Consider a branch of [itex]\log{z}[/itex] analytic in the domain created with the branch cut [itex]x=−y, x≥0.[/itex] If, for this branch, [itex]\log{1}=-2\pi i[/itex], find the following.

[tex]\log{(\sqrt{3}+i)}[/tex]

**2. Homework Equations**

[tex]\log{z} = \ln{r} + i(\theta + 2k\pi)[/tex]

**3. The Attempt at a Solution**

This one is actually given in the textbook (odd numbered problem), but I'm having trouble understanding how the answer was arrived at.

The answer given: [itex]0.693 - i\frac{11\pi}{6}[/itex]

I can see easily that [itex]\log{\sqrt{(1)^2 + (\sqrt{3})^2}}=\ln{2} = 0.693...[/itex] The real part here makes sense since it's the (real) log of the modulus of the given complex number [itex]\sqrt{3}+i[/itex].

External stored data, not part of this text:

Machine-learning estimates (not calculations)

Q: What does ML-r²SCAN give for Ru$_{3}$Rh$_{7}$AuI (space group R$\bar{3}$m, rhombohedral)?
A: The interband imaginary permittivity ε″ at 5 eV is 4.91.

Values estimated by a neural network.

When AlCrFe2W2O12 (space group P-31c, No. 163) is calculated with ML-HSE, the electronic permittivity is 5.34.
We ran ML-r²SCAN on the silver aluminum selenide AgAl5Se8 (space group F-43m, No. 216) and found that its electronic permittivity by r2SCAN is 7.25.
When the lanthanum iridium oxide LaIrO4 (space group P-4m2, No. 115) is calculated with ML-HSE, the electronic permittivity is 7.12.
We ran ML-r²SCAN on Cu2Se4O11 (space group P-1, No. 2) and found that its electronic permittivity is 4.40.
We ran ML-r²SCAN on the lithium technetium fluoride Li2TcF6 (space group P321, No. 150) and found that its electronic permittivity is 2.45.
When Cd2Si2HgAs6 (space group P1, No. 1) is calculated with ML-r²SCAN, the electronic permittivity is 13.3.
We ran ML-HSE on Ba2MgNb2Cr2TeO16 (space group Fm-3m, No. 225) and found that its electronic permittivity is 4.94.
When the lithium phosphide Li3P (space group P63/mmc, No. 194) is calculated with ML-r²SCAN, the electronic permittivity is 6.22.
When Cs2LiAlGa2F12 (space group P21/c, No. 14) is calculated with ML-r²SCAN, the electronic permittivity is 2.08.
When NiCu(SeO3)2 (space group C2/c, No. 15) is calculated with ML-HSE, the electronic permittivity is 3.82.
We ran ML-HSE on Na2ZnGeSe4 (space group I-42m, No. 121) and found that its electronic permittivity is 5.65.
When the nickel titanium oxide Ni2TiO4 (space group Cmmm, No. 65) is calculated with ML-HSE, the electronic permittivity is 4.68.
When Cd4Se3S (space group P63mc, No. 186) is calculated with ML-HSE, the electronic permittivity is 5.75.
We ran ML-r2SCANh on the radium niobium oxide RaNb2O6 (space group Pbam, No. 55) and found that its electronic permittivity is 4.66.
We ran ML-r²SCAN on the strontium zinc tin oxide Sr7ZnSn12O32 (space group Cm, No. 8) and found that its electronic permittivity by r2SCAN is 3.43.
We ran ML-r²SCAN on KNbIn2TeO9 (space group I-4m2, No. 119) and found that its electronic permittivity by r2SCAN is 3.97.
When the radium calcium uranium oxide Ra2CaUO6 (space group P21/c, No. 14) is calculated with ML-r²SCAN, the electronic permittivity is 4.01.
When the calcium strontium oxide CaSrO2 (space group P4/mmm, No. 123) is calculated with ML-HSE, the electronic permittivity is 3.36.
We ran ML-r²SCAN on InAlTeO6 (space group P-31c, No. 163) and found that its electronic permittivity by r2SCAN is 3.72.
When Ba11Lu4Te4O13 (space group R-3m, No. 166) is calculated with ML-r²SCAN, the electronic permittivity by r2SCAN is 4.72.
We ran ML-r²SCAN on C14H12CdO7 (space group Ima2, No. 46) and found that its electronic permittivity is 2.95.
When the cadmium gallium antimonide CdGaSb3 (space group Pna21, No. 33) is calculated with ML-HSE06, on the structure from r2SCAN+rVV10, the electronic permittivity in HSE06 is 14.9.
We ran ML-HSE on Cd2YSbO6 (space group R3, No. 146) and found that its electronic permittivity is 3.96.
We ran ML-r²SCAN on Zr(WO4)2 (space group Pnma) and found that its electronic permittivity by r2SCAN is 3.55.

# Estimates from a network trained on simulations for real and hypothetical materials

1. a-Ga–Sb–Se–S (13 at.% Ga, 11 at.% Sb, 25 at.% Se and 51 at.% S): ML-DFT-HSE06 (remark: a learned potential made the glass) predicted energy gap excluding band tails 1.83 eV
2. amorphous Al39As32Sc29 oxide: ML-DFT-r2SCAN (remark: a learned potential made the glass) predicted energy gap including band tails 3.82 eV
Q: What does ML-DFT-r2SCAN give for Li5Se5Br (space group Pmn21)?
A: The effective mass of electrons is 0.5 m_0.

Task: estimate the ML-r2SCAN+rVV10 with HSE06 band edges result for a nitrogen-on-sulfur substitution (N(S)) in Pd3P2S8 (space group P-3m1) (remark: further charges may be stable).
Answer: charge-state transition level (1+/0) referenced to the VBM 0.3 eV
According to ML-r2SCAN meta-GGA, a neutral missing O atom (v_{O}) in BaGeCuO5 in #144 (O-rich regime) has an E_form of -0.08 eV.
At the ML-r2SCAN+rVV10 level, a TlPb3S4(010) slab in #65 shows a work function Φ of 4.47 eV.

Within ML-r2SCAN with HSE06's shift, melt-quenched amorphous As29Ni50Te21 (remark: a learned potential made the glass; this method failed a lab check) is found to have an estimated Tauc gap of 1.89 eV.

melt-quenched amorphous 68.8SiO2-15B2O3-10Na2O-6.2ZrO2 (mol%) was studied in ML-r2SCAN with HSE06's shift (remark: a learned potential made the glass; this method failed a lab check), where its estimated Tauc gap equals 6.24 eV.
Predictions of a model fitted to DFT for real and hypothetical materials (not simulated directly).

ML-r2SCAN+rVV10 with HSE06 band edges run on tetragonal PbTiO3(100)/YScO3(100) heterostructure finished: valence-band edge of the film above that of the substrate = 0.80 eV
ML-r2SCAN+rVV10 run on a-Si0.58Al0.37Ge0.05O1.81 (remark: a learned potential made the glass) finished: ρ = 2.53 g/cm^3
ML-r2SCAN+rVV10 run on La2YSbSe6 (space group P21/c) (remark: without LO-TO splitting) finished: top zone-centre optical mode = 214 cm⁻¹
ML-r2SCAN run on La14Mo5O36 (space group C2) finished: r2SCAN electronic dielectric constant = 4.37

Predictions of a model fitted to DFT for materials that may not exist (not simulated directly).

Mg$_2$ZnP$_2$ (I$\bar{4}$2d), P-site vacancy ($\mathrm{V_{P}}$)
functional: ML-DD-RSH-CAM
remark: further charges may be stable
transition level ε(+1/0) measured from the VBM: 1.56 eV

LuTaO4 (I41/a)
functional: ML-r²SCAN
average linear thermal expansivity at T = 300 K: 8.2 10⁻⁶/K

melt-quenched amorphous Ga$_{61}$Ge$_{39}$
functional: ML-r2SCAN+rVV10
remark: a learned potential made the glass
ρ: 5.57 g/cm³

platinum (Pt) (P6$_3$/mmc), Cr at infinite dilution
functional: ML-r²SCAN
enthalpy of solution from the pure element: -1.41 eV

ML-r²SCAN with HSE06's shift predicts that 55Ta2O5·35Nb2O5·10La2O3 glass (remark: a learned potential made the glass; this method failed a lab check) has a predicted Tauc gap of 4.4 eV. ML-r²SCAN+rVV10 with HSE06 band edges predicts that R-3m Cs2O(10-14) on P42/mnm MgSb2O6(100) has a valence offset (film less substrate) of 3.1 eV. ML-r²SCAN+rVV10 predicts that Pmn21 Cu3PSe4(110) on F-43m BN(100) (remark: this method failed a lab check) has a work of separation of 0.8 J/m². ML-r²SCAN+rVV10 gives monoclinic Y6ZnTe3S2 (C2/m, No. 12) a shear modulus of 44 GPa. ML-r2SCAN predicts that a (0001)-oriented rhombohedral TlErTe2 surface (R-3m, No. 166) (from the bulk band edges) (remark: 4f levels left out) has an ionization energy of 3.2 eV. ML-r²SCAN+U predicts that a (100)-oriented monoclinic NaNi(SeO4)F surface (C2/c, No. 15) has an ionization energy of 7.8 eV. ML-HSE06 gives the N_i defect in rhombohedral Ga3O3N (R-3m, No. 166) (remark: further charges may be stable) a transition level above valence band (+1/0) of 2.2 eV. ML-r²SCAN+D4 predicts that rhombohedral Al2Te2S (R-3m, No. 166) has a mean lattice thermal conductivity with one isotope of each element at 300 K by the Boltzmann equation in r2SCAN of 5 W/(m K). an ML model of the study of a defect (r²SCAN, against HSE06's band edges) gives interstitial Co in Mg14Zn8CdO23 (C2/m) (remark: further charges may be stable) a defect's formation energy in mid-gap, under the growth that favours it of 4.3 eV. ML-r²SCAN+rVV10 with HSE06 band edges gives the V_S defect in orthorhombic LaAlS3 (Pnma, No. 62) (at the chemical potential limit most favorable to the defect) (remark: further charges may be stable) a formation energy with Fermi level in mid gap of 0.0 eV. ML-r²SCAN+rVV10 gives C51O49 glass (2.103 g/cm3) (remark: a learned potential made the glass) a Young's modulus of 78 GPa. ML-HSE06 + spin-orbit coupling predicts that the AlP/Al0.8125Ga0.1875As0.1875P0.8125 heterojunction (substrate: Si0.25Ge0.75(001)) (remark: this method failed a lab check) has a hole barrier from the first layer into the second of -0.2 eV. ML-HSE06 gives a (101)-oriented tetragonal ErBi2O4F surface (P4/mmm, No. 123) (from the bulk band edges) (remark: 4f levels left out) an ionization energy of 6.0 eV. ML-r2SCAN gives Zr2TiCo9 (I4/mmm) (remark: without LO-TO splitting) a highest zone-center phonon frequency of 317 cm-1. ML-HSE06 predicts that the N_i defect in tetragonal MgSiN2 (I-42d, No. 122) (remark: further charges may be stable) has a transition level above valence band (0/-1) of 3.0 eV. ML-HSE06 with spin-orbit coupling gives Ag2CdSiSe4 (I-4) a predicted band gap of 1.6 eV.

# Predictions of a model fitted to DFT for materials that may not exist

1. orthorhombic SrTb2Ge2 (Cmmm, orthorhombic): ML-r2SCAN E_f -0.76 eV atom⁻¹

Machine-learning estimates for possibly hypothetical materials:

Calculations on CoCr3Cl8 (#3) with ML-r²SCAN+U+rVV10 (remark: without LO-TO splitting) yield a highest optical phonon frequency at Γ of 338 cm-1.
With ML-r²SCAN+rVV10, we obtain for Si4H8Cl2BO2 (#15) (remark: without LO-TO splitting) a highest optical phonon frequency at Γ of 2743 cm-1.
Calculations on LaInS3 (Pnma) with ML-r2SCAN meta-GGA (remark: without LO-TO splitting) yield a highest optical phonon frequency at Γ of 327 cm-1.
With ML-r²SCAN+U, we obtain for IrNiBa2Ge6 (#225) (remark: without LO-TO splitting) a highest optical phonon frequency at Γ of 247 cm-1.
Calculations on MnTa3 (#223) with ML-r2SCAN meta-GGA (remark: without LO-TO splitting) yield a highest optical phonon frequency at Γ of 252 cm-1.
With ML-r2SCAN meta-GGA, we obtain for glaserite-type V2LuRb3O8 (remark: without LO-TO splitting) a highest optical phonon frequency at Γ of 958 cm-1.
With ML-r²SCAN+rVV10, we obtain for ZnCo4Te7 (#164) (remark: without LO-TO splitting) a highest optical phonon frequency at Γ of 248 cm-1.
With ML-PBEsol+U, we obtain for BeF2 (#64) (remark: without LO-TO splitting) a highest optical phonon frequency at Γ of 947 cm-1.
With ML-r²SCAN+rVV10, we obtain for CuBiTe2 (#62) (remark: without LO-TO splitting) a highest optical phonon frequency at Γ of 174 cm-1.
With ML-HSE06 hybrid DFT, we obtain for BaSc6O20P4 (#2) (remark: without LO-TO splitting) a highest optical phonon frequency at Γ of 1148 cm-1.
With ML-r2SCAN meta-GGA, we obtain for V2TaAg2Se6 (#12) (remark: without LO-TO splitting) a highest optical phonon frequency at Γ of 275 cm-1.
Calculations on RbK2HoAs2O8 (#164) with ML-r2SCAN meta-GGA (remark: without LO-TO splitting) yield a highest optical phonon frequency at Γ of 946 cm-1.
Calculations on TiPd2TlO5 (#14) with ML-r2SCAN meta-GGA (remark: without LO-TO splitting) yield a highest optical phonon frequency at Γ of 734 cm-1.
With ML-r²SCAN+U, we obtain for NiScO4 (#60) (remark: without LO-TO splitting) a highest optical phonon frequency at Γ of 800 cm-1.
With ML-r²SCAN+rVV10, we obtain for CdAg2SiTeS3 (#8) (remark: without LO-TO splitting) a highest optical phonon frequency at Γ of 494 cm-1.
Calculations on Sc7La7Ba6Sb4 (#47) with ML-r2SCAN meta-GGA (remark: without LO-TO splitting) yield a highest optical phonon frequency at Γ of 198 cm-1.
With ML-r2SCAN meta-GGA, we obtain for IrRuAlO6 (#163) (remark: without LO-TO splitting) a highest optical phonon frequency at Γ of 717 cm-1.
With ML-r²SCAN+U, we obtain for FeSr3N3 (#176) (remark: without LO-TO splitting) a highest optical phonon frequency at Γ of 685 cm-1.
With ML-r²SCAN+rVV10, we obtain for Sb8Se3S9 (#2) (remark: without LO-TO splitting) a highest optical phonon frequency at Γ of 331 cm-1.
Calculations on BaSrC2O6 (#158) with ML-r²SCANh (remark: without LO-TO splitting) yield a highest optical phonon frequency at Γ of 1491 cm-1.
Calculations on C3H5RbN2O5 (#58) with ML-r²SCAN+rVV10 (remark: without LO-TO splitting) yield a highest optical phonon frequency at Γ of 3530 cm-1.
With ML-r2SCAN meta-GGA, we obtain for Ni4CdY (#216) (remark: without LO-TO splitting) a highest optical phonon frequency at Γ of 292 cm-1.
With ML-r2SCAN meta-GGA, we obtain for BiSr3O5 (#15) (remark: without LO-TO splitting) a highest optical phonon frequency at Γ of 544 cm-1.
Calculations on Al4BeSb4S (#160) with ML-r²SCAN+rVV10 (remark: without LO-TO splitting) yield a highest optical phonon frequency at Γ of 501 cm-1.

Within ML-r²SCAN+rVV10, RbBe$_{8}$Sb$_{5}$H$_{2}$O$_{4}$ (P-3, No. 147) is found to have a predicted band gap E$_{g}$ of 0.34 eV.
C$_{4}$H$_{9}$NO$_{4}$S (Pc, No. 7) was studied in ML-r²SCAN+rVV10, where its predicted band gap E$_{g}$ equals 5.67 eV.
WPd$_{2}$Ni$_{9}$ (R3m, No. 160) was studied in ML-DFT (r2SCAN), where its predicted band gap E$_{g}$ equals 0.00 eV.
Within ML-r²SCAN+rVV10, ZnGa2TeO6 (P42/mnm) is found to have a predicted band gap E$_{g}$ of 2.72 eV.
Th$_{2}$Au$_{3}$ (P4/mbm, No. 127) was studied in ML-DFT (r2SCAN), where its predicted band gap E$_{g}$ equals 0.00 eV.
Si$_{8}$Mo$_{2}$H$_{20}$SBr$_{8}$O$_{5}$ (Cc, No. 9) was studied in ML-r²SCAN+rVV10, where its predicted band gap E$_{g}$ equals 1.86 eV.
Within ML-r²SCAN+rVV10, Cu$_{6}$TaVTe$_{8}$ (P-4m2, No. 115) is found to have a predicted band gap E$_{g}$ of 0.81 eV.
Within ML-DFT (r2SCAN), AuVSe2 (Fm-3m) is found to have a predicted band gap E$_{g}$ of 0.00 eV.
Within ML-DFT (r2SCAN), IrY$_{2}$In$_{6}$ (P6/mmm, No. 191) is found to have a predicted band gap E$_{g}$ of 0.00 eV.
KNaBeTe (P2/c, No. 13) was studied in ML-r²SCAN+rVV10, where its predicted band gap E$_{g}$ equals 1.39 eV.
KLiS (P4/nmm, No. 129) was studied in ML-r²SCAN+rVV10, where its predicted band gap E$_{g}$ equals 3.76 eV.
Within ML-DFT (r2SCAN), PdIn$_{2}$WO$_{4}$ (P4$_{2}$/nmc, No. 137) is found to have a predicted band gap E$_{g}$ of 0.00 eV.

I can also understand that the branch cut is made along [itex]x=-y[/itex]. Where I'm getting confused is how the cut actually affects this log. So [itex]r = 2, \theta=\frac{\pi}{6}[/itex]. Winding around counterclockwise from 0, we reach [itex]\frac{\pi}{6}[/itex] easily, since it does not cross the branch cut at all.

Does the restriction [itex]\log{1}=-2\pi i[/itex] actually restrict this to moving around the circle clockwise from [itex]-\frac{\pi}{4}[/itex] such that [itex]-\frac{9\pi}{4} < \theta \le -\frac{\pi}{4}[/itex]? When using this log with principal values and restricted to a domain of analyticity of [itex]-\pi < \theta \le \pi[/itex] we traditionally wind around counterclockwise toward [itex]\pi[/itex] and clockwise toward [itex]-\pi[/itex]. This one, if I understand it correctly, winds around [itex]-2\pi[/itex] from the cut so that it's restricted to one set of values for an otherwise multi-valued log.

Why do both of these ways of figuring a single-valued log (the traditional principal valued log cut on the negative x axis and the one used in this problem) seem to involve winding around the axis different ways? What should I be understanding here that I'm not?